A gigantic convex spider web of painted white metal is hovering some 60 feet above the ground on four slender steel and concrete stilts in Aspen’s West End.

And what might easily be misconstrued as a Y2K escape pod, as the Aspen Music Festival’s executive director, Robert Harth, joked yesterday, is actually a 110-foot-diameter overhead “disc.” It is designed to help resonate classical chords for Music Festival performers and audiences in the decades to come, aside from its structural functions.

The new Benedict Music Tent – which replaces 1964 Bayer-Benedict Music Tent – is perhaps the upper Roaring Fork Valley’s most ambitious combination of structural engineering, architecture and construction, and it’s about half complete and ahead of schedule.



Work crews some 50 to 60 backs strong broke ground on the project Aug. 23, the day after the annual summer festival ended.
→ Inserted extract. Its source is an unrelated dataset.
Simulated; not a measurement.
{"material": "amorphous Zr₆₇Hf₃₃ oxide", "nominal_atomic_percent": {"Hf": 11.0, "O": 66.67, "Zr": 22.33}, "how_its_cells_were_made": "The learned potential PET-MAD-S 1.6 cooled 6 melts of about 100 atoms (starting temperature 4200 to 4500 K) at 93 to 99 K/ps, with its pressure corrected to DFT's, to 45% of their starting temperature, and then to 300 K in a few ps. VASP, in r²SCAN+rVV10 without spin, then relaxed each glass's atoms and volume at 0 K. Springs kept the hot anions from pairing. So fast a quench leaves more disorder than a real glass has, and the composition may really crystallise or unmix.", "cell": "Number 3 of 6. One cell's values scatter about the glass's.", "atoms_in_the_cell": {"Hf": 11, "O": 68, "Zr": 23}, "structure": {"method": "A learned potential's quench, last relaxed in r²SCAN+rVV10 by our DFT code.", "cubic_cell_side_angstrom": 10.825, "positions_angstrom": {"Hf": [[10.78, 4.96, 8.02], [1.49, 9.38, 2.66], [9.71, 10.45, 0.61], [6.6, 8.27, 0.67], [3.72, 7.71, 4.42], [3.26, 3.2, 0.28], [0.7, 5.81, 4.19], [8.76, 4.36, 5.46], [0.45, 4.68, 0.75], [8.39, 2.58, 2.72], [4.08, 1.04, 8.18]], "O": [[3.63, 8.05, 6.5], [10.78, 1.39, 6.67], [5.21, 2.47, 7.28], [9.67, 6.06, 0.56], [9.48, 5.61, 3.84], [8.64, 1.18, 1.23], [8.9, 8.73, 8.03], [8.29, 2.5, 9.88], [5.29, 8.81, 4.14], [6.08, 10.2, 1.58], [1.11, 9.38, 7.5], [8.22, 6.23, 6.21], [7.67, 4.21, 1.4], [4.61, 4.6, 1.02], [0.29, 0.17, 2.06], [10.2, 3.38, 1.99], [2.12, 9.22, 0.66], [0.04, 7.93, 2.96], [10.31, 4.01, 9.83], [8.5, 0.92, 7.8], [7.54, 10.15, 6.06], [1.43, 1.3, 4.47], [10.65, 8.83, 10.56], [6.5, 8.09, 7.54], [9.09, 3.6, 7.46], [1.41, 5.64, 2.25], [4.51, 6.15, 3.21], [0.01, 4.67, 5.97], [2.3, 6.38, 5.19], [8.86, 5.77, 8.69], [2.15, 9.31, 4.62], [2.34, 5.1, 10.81], [0.95, 3.16, 7.99], [5.45, 1.01, 4.51], [3.08, 10.78, 9.63], [8.59, 8.76, 1.28], [1.25, 3.8, 4.03], [5.57, 9.35, 9.89], [2.6, 1.06, 6.87], [7.99, 10.28, 10.18], [8.18, 8.4, 4.12], [1.31, 2.8, 0.53], [7.33, 7.13, 10.01], [4.59, 1.33, 0.51], [0.24, 6.91, 8.62], [7.22, 4.03, 4.03], [2.68, 8.04, 9.0], [9.57, 2.67, 4.48], [2.13, 5.44, 7.72], [10.13, 10.05, 5.41], [4.56, 7.84, 0.8], [6.16, 1.09, 9.13], [3.37, 10.61, 2.42], [8.12, 0.74, 3.77], [6.44, 2.14, 2.01], [4.83, 6.26, 8.46], [7.45, 2.53, 6.0], [3.64, 2.98, 9.15], [3.38, 3.62, 6.01], [6.68, 4.36, 9.09], [2.94, 2.48, 2.23], [6.97, 6.75, 2.03], [5.82, 4.83, 6.53], [10.81, 0.46, 9.83], [5.07, 10.26, 7.52], [2.73, 7.8, 2.7], [0.01, 7.33, 5.83], [4.77, 3.44, 3.54]], "Zr": [[7.13, 10.05, 8.25], [8.98, 7.22, 2.62], [9.38, 7.54, 9.67], [1.74, 7.35, 7.06], [3.34, 6.32, 1.45], [6.89, 6.13, 7.84], [5.98, 4.86, 2.51], [1.41, 9.55, 9.52], [4.61, 1.48, 2.72], [6.78, 0.97, 0.29], [7.15, 2.62, 8.07], [10.21, 2.01, 8.68], [8.99, 0.98, 5.68], [1.26, 10.6, 5.9], [8.3, 4.52, 10.37], [5.54, 3.1, 5.31], [1.0, 2.21, 2.67], [9.09, 8.27, 5.98], [4.55, 8.32, 8.28], [3.98, 4.5, 7.77], [3.99, 9.99, 0.58], [1.49, 2.9, 5.89], [6.74, 10.07, 4.22]]}}, "density": {"method": "The volume that VASP's r²SCAN+rVV10 gave after the learned potential's quench.", "known_error": "It was 4% from the measured density (root mean square) in 45 oxide glasses and dense films.", "g_per_cm3": 6.74}, "thermal_conductivity": {"method": "Calculated by the harmonic theory of Allen and Feldman, in r²SCAN+rVV10 without spin, by our plane-wave PAW DFT code. That relaxed the cell's atoms again at its volume, to 0.003 eV/Å, and found its force constants by perturbation theory, at 500 eV and Γ. They were interpolated to 4×4×4 wavevectors, with the long-ranged forces of the Born charges. A mode's diffusivity sums its couplings to the others by the heat flux, and we gave that sum's delta function a Gaussian's standard deviation of 1.1 meV, which is four spacings of the lower half of the modes. The modes have Bose–Einstein statistics, and the structure is frozen at every temperature. Anharmonicity, the long free paths of sound waves, any electrons' heat and a film's interfaces are left out.", "known_error": "It usually reads low, and it failed its check on films. For about 55 bulk oxide glasses at room temperature, it gave a median 0.8 of the measured value, and 0.65 to 1.1 for eight in ten. About a quarter of those were measured as diffusivities, which we multiplied by our own heat capacities. For 19 oxide and nitride films the median was 0.8 too, but that range was 0.5 to 1.6, and it predicted the changes between one laboratory's films no better than assuming none. In–Zn and In–Ga–Zn oxides read 0.45 to 0.75, and no oxide of Hf or Zr could be checked. Other temperatures are nearly unchecked, and the cold values can be much lower still, as Si₃N₄'s was at 100 K.", "at_300_k_w_per_m_k": 0.931, "along_x_y_and_z_at_300_k_w_per_m_k": [0.998, 0.901, 0.892], "by_temperature_w_per_m_k": {"100 K": 0.435, "150 K": 0.625, "200 K": 0.764, "250 K": 0.862, "300 K": 0.931, "400 K": 1.02, "500 K": 1.06, "600 K": 1.09}}, "dielectric_response": {"method": "Perturbation theory in r²SCAN+rVV10 by our DFT code, on a shifted 2×2×2 mesh, with the ions' part from the harmonic modes at Γ. One soft mode can dominate that part in a cell.", "known_error": "These weren't themselves checked against measurements. In 356 oxide cells both constants were a median 2% above those of a method in VASP, whose static constant erred by about 25% against measured oxides. That one was 1.6 to 1.8 times too high for five of nine films with much La or Zr, and only 0.4 to 0.6 of the four highest measured constants, those of Nb₂O₅, SrTa₂O₆, LaLuO₃ and a bismuth borate.", "electronic_dielectric_constant": 4.62, "static_dielectric_constant": 25.4, "mean_born_charges_e": {"Hf": 5.2, "O": -2.59, "Zr": 5.16}}, "run_times": ["r²SCAN+rVV10 relaxation, perturbation theory with a field and Allen–Feldman sums in our DFT code (102 atoms): 645 s on 16 vCPUs (AMD EPYC)."]}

Festival officials hope – make that depend – on its completion by the end of May, in time for the 2000 season.

“It’s going to be the best-sounding tent on the planet,” said Harth during an on-site tour Tuesday. “We’ve looked at the life of a note at various renowned concert halls around the world, and in our model testing, compared those results with how the same note would sound in the tent. We compared quite favorably.”




Directly beneath the overhead disc sits an old, upright music stand, guarded by a half-dozen orange cones arranged in circular fashion. Project superintendent Tim White of Shaw Construction explained the stand is “sitting on what we call the center of the world.”

“It’s our center point, and it’s actually two-and-three-quarter inches from the center of the old tent,” White said. “It’s critical that we get everything aligned in the right spot.”

The center point of the tent is vital, because when the overhead disc is completed shortly, wires and cables as thick as Coke cans will be strung from more than a hundred fins protruding from the outer rim of the disk to nearly a dozen anchors cemented around the perimeter of the tent complex.

Once the cable is in place, a teflon-coated fiberglass tent material (similar to material used at Denver International Airport) will be fitted over the disc and its supporting wires. The material has already been delivered.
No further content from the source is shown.